**PROBLEM REQUIREMENTS**. Reproduce the data below line by line, from its first line to the line with "250 °C: -51.7", both included, and nothing past that point.

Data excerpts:
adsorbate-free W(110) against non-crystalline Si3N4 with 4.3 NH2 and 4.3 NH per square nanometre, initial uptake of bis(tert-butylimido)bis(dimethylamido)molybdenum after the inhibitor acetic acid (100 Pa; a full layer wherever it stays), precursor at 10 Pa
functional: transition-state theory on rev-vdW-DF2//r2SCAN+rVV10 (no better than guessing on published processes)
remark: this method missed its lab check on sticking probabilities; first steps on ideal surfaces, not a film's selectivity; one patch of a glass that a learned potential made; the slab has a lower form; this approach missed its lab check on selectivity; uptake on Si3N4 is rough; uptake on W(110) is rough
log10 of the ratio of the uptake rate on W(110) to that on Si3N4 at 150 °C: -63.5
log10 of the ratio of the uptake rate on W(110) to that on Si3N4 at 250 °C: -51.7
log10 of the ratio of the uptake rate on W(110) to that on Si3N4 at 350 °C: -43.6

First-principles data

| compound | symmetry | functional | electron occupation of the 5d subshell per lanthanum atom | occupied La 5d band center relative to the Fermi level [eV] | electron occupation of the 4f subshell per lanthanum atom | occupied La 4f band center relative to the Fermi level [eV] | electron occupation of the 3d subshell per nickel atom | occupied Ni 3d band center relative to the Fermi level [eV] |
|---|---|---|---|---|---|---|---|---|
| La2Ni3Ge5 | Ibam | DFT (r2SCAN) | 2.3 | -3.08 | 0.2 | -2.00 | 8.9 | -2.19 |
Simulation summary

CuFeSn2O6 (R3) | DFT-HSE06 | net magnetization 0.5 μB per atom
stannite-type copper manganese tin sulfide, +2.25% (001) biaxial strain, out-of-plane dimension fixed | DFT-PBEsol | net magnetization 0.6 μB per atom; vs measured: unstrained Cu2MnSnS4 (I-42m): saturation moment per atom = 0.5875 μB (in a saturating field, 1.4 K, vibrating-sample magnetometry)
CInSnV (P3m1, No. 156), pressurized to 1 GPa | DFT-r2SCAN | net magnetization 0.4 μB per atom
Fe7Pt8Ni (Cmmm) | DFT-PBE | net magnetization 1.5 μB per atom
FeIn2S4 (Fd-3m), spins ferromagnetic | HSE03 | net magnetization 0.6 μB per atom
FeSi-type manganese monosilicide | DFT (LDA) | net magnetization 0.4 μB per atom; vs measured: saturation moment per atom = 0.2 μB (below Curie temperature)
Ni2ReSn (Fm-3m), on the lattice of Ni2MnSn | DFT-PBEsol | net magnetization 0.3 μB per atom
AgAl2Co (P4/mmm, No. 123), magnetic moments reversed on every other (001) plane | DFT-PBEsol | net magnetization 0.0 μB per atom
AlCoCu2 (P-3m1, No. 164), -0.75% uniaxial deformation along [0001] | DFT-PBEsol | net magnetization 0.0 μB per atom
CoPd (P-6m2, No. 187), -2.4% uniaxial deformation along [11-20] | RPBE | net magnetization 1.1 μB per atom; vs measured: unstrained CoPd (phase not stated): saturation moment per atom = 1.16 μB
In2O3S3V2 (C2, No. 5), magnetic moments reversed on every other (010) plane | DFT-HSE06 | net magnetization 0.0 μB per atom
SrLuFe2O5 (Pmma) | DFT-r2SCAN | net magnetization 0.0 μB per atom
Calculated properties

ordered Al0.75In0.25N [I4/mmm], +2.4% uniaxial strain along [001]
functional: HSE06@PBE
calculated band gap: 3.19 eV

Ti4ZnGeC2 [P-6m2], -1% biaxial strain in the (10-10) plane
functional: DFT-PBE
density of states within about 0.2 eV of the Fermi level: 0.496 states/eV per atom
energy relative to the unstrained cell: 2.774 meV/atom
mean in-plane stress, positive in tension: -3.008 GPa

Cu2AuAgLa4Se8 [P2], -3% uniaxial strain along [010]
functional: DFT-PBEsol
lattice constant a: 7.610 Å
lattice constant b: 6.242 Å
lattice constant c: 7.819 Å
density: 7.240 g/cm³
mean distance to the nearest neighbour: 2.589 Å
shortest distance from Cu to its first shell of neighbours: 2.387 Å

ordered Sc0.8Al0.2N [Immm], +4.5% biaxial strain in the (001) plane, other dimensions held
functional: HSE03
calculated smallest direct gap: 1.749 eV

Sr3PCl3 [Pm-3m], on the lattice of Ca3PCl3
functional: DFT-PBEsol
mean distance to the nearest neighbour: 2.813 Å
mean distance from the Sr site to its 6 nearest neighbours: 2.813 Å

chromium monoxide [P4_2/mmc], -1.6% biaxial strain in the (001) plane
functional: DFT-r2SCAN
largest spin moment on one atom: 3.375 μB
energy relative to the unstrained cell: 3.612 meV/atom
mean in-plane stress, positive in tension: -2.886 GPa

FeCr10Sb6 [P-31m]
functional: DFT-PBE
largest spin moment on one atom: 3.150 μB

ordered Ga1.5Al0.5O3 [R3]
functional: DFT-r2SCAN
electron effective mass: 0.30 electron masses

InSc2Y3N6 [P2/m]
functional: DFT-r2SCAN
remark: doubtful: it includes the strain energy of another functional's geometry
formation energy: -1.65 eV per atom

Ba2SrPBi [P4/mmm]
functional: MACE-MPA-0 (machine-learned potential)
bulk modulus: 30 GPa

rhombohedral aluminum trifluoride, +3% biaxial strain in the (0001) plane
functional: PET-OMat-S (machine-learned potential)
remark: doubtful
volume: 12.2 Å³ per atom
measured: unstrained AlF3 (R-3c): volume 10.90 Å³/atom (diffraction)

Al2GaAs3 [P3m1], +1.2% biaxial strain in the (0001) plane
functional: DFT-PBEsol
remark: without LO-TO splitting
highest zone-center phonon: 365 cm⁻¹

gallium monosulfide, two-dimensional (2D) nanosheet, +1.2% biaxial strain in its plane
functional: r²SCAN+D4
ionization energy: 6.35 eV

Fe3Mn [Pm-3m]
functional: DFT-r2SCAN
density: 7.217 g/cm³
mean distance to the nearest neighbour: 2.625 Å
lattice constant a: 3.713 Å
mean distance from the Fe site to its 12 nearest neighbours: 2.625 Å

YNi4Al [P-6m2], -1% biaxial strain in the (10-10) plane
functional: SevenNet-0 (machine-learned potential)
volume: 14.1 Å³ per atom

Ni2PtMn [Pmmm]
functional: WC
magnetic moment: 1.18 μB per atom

**SOLUTION TO THE PROBLEM**.
adsorbate-free W(110) against non-crystalline Si3N4 with 4.3 NH2 and 4.3 NH per square nanometre, initial uptake of bis(tert-butylimido)bis(dimethylamido)molybdenum after the inhibitor acetic acid (100 Pa; a full layer wherever it stays), precursor at 10 Pa
functional: transition-state theory on rev-vdW-DF2//r2SCAN+rVV10 (no better than guessing on published processes)
remark: this method missed its lab check on sticking probabilities; first steps on ideal surfaces, not a film's selectivity; one patch of a glass that a learned potential made; the slab has a lower form; this approach missed its lab check on selectivity; uptake on Si3N4 is rough; uptake on W(110) is rough
log10 of the ratio of the uptake rate on W(110) to that on Si3N4 at 150 °C: -63.5
log10 of the ratio of the uptake rate on W(110) to that on Si3N4 at 250 °C: -51.7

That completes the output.